- Assignment -
Could you print every record exactly as it stands?
--*--
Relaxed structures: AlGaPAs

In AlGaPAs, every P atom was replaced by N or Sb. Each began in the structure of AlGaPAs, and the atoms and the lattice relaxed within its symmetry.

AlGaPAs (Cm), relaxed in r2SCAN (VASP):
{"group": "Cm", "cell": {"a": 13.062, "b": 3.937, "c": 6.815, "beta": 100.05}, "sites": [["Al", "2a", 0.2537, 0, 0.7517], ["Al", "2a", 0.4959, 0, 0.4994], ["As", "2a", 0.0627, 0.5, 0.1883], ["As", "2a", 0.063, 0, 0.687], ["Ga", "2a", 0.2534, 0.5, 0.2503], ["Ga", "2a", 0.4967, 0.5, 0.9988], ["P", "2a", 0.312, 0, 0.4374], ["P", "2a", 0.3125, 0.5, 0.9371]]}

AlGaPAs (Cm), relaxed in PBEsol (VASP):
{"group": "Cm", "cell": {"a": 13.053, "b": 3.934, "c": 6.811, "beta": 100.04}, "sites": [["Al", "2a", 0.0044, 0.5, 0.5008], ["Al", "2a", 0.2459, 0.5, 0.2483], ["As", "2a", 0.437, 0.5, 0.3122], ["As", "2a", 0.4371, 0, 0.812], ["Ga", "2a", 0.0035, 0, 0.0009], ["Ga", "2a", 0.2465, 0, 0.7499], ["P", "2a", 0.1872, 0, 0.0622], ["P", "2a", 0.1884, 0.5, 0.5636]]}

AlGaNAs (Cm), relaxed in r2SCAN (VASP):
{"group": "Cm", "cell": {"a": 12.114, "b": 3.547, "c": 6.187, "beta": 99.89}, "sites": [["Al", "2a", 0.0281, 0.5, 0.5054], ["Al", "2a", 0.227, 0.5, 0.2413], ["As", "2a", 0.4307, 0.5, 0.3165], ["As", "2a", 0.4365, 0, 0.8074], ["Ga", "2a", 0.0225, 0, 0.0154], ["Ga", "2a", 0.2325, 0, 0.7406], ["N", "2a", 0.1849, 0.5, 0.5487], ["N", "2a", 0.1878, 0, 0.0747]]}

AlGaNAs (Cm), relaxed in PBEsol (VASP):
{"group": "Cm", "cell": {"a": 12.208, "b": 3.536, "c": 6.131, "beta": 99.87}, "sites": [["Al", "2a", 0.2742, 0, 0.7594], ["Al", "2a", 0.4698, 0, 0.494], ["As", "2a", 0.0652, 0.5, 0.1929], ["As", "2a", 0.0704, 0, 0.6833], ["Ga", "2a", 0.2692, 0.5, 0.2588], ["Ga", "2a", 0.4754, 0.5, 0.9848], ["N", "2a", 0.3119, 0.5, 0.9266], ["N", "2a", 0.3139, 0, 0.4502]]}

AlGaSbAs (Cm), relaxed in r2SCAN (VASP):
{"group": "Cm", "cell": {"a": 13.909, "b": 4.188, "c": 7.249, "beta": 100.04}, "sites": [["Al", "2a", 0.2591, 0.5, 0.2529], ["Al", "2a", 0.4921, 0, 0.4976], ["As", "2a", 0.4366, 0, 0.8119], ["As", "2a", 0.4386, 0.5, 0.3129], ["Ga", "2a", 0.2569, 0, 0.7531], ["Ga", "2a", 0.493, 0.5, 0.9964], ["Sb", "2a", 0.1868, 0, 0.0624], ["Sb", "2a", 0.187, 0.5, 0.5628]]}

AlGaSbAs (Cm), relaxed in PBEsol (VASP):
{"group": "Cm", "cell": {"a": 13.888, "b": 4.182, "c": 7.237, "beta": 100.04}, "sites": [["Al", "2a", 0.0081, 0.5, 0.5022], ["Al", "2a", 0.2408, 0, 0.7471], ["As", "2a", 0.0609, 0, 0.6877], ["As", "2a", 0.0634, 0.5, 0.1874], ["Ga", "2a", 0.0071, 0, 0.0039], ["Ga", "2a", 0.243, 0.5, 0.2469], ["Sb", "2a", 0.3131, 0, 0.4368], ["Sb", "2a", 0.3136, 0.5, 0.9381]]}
--*--
- Written solution -
Relaxed structures: AlGaPAs

In AlGaPAs, every P atom was replaced by N or Sb. Each began in the structure of AlGaPAs, and the atoms and the lattice relaxed within its symmetry.

AlGaPAs (Cm), relaxed in r2SCAN (VASP):
{"group": "Cm", "cell": {"a": 13.062, "b": 3.937, "c": 6.815, "beta": 100.05}, "sites": [["Al", "2a", 0.2537, 0, 0.7517], ["Al", "2a", 0.4959, 0, 0.4994], ["As", "2a", 0.0627, 0.5, 0.1883], ["As", "2a", 0.063, 0, 0.687], ["Ga", "2a", 0.2534, 0.5, 0.2503], ["Ga", "2a", 0.4967, 0.5, 0.9988], ["P", "2a", 0.312, 0, 0.4374], ["P", "2a", 0.3125, 0.5, 0.9371]]}

AlGaPAs (Cm), relaxed in PBEsol (VASP):
{"group": "Cm", "cell": {"a": 13.053, "b": 3.934, "c": 6.811, "beta": 100.04}, "sites": [["Al", "2a", 0.0044, 0.5, 0.5008], ["Al", "2a", 0.2459, 0.5, 0.2483], ["As", "2a", 0.437, 0.5, 0.3122], ["As", "2a", 0.4371, 0, 0.812], ["Ga", "2a", 0.0035, 0, 0.0009], ["Ga", "2a", 0.2465, 0, 0.7499], ["P", "2a", 0.1872, 0, 0.0622], ["P", "2a", 0.1884, 0.5, 0.5636]]}

AlGaNAs (Cm), relaxed in r2SCAN (VASP):
{"group": "Cm", "cell": {"a": 12.114, "b": 3.547, "c": 6.187, "beta": 99.89}, "sites": [["Al", "2a", 0.0281, 0.5, 0.5054], ["Al", "2a", 0.227, 0.5, 0.2413], ["As", "2a", 0.4307, 0.5, 0.3165], ["As", "2a", 0.4365, 0, 0.8074], ["Ga", "2a", 0.0225, 0, 0.0154], ["Ga", "2a", 0.2325, 0, 0.7406], ["N", "2a", 0.1849, 0.5, 0.5487], ["N", "2a", 0.1878, 0, 0.0747]]}

AlGaNAs (Cm), relaxed in PBEsol (VASP):
{"group": "Cm", "cell": {"a": 12.208, "b": 3.536, "c": 6.131, "beta": 99.87}, "sites": [["Al", "2a", 0.2742, 0, 0.7594], ["Al", "2a", 0.4698, 0, 0.494], ["As", "2a", 0.0652, 0.5, 0.1929], ["As", "2a", 0.0704, 0, 0.6833], ["Ga", "2a", 0.2692, 0.5, 0.2588], ["Ga", "2a", 0.4754, 0.5, 0.9848], ["N", "2a", 0.3119, 0.5, 0.9266], ["N", "2a", 0.3139, 0, 0.4502]]}

AlGaSbAs (Cm), relaxed in r2SCAN (VASP):
{"group": "Cm", "cell": {"a": 13.909, "b": 4.188, "c": 7.249, "beta": 100.04}, "sites": [["Al", "2a", 0.2591, 0.5, 0.2529], ["Al", "2a", 0.4921, 0, 0.4976], ["As", "2a", 0.4366, 0, 0.8119], ["As", "2a", 0.4386, 0.5, 0.3129], ["Ga", "2a", 0.2569, 0, 0.7531], ["Ga", "2a", 0.493, 0.5, 0.9964], ["Sb", "2a", 0.1868, 0, 0.0624], ["Sb", "2a", 0.187, 0.5, 0.5628]]}

AlGaSbAs (Cm), relaxed in PBEsol (VASP):
{"group": "Cm", "cell": {"a": 13.888, "b": 4.182, "c": 7.237, "beta": 100.04}, "sites": [["Al", "2a", 0.0081, 0.5, 0.5022], ["Al", "2a", 0.2408, 0, 0.7471], ["As", "2a", 0.0609, 0, 0.6877], ["As", "2a", 0.0634, 0.5, 0.1874], ["Ga", "2a", 0.0071, 0, 0.0039], ["Ga", "2a", 0.243, 0.5, 0.2469], ["Sb", "2a", 0.3131, 0, 0.4368], ["Sb", "2a", 0.3136, 0.5, 0.9381]]}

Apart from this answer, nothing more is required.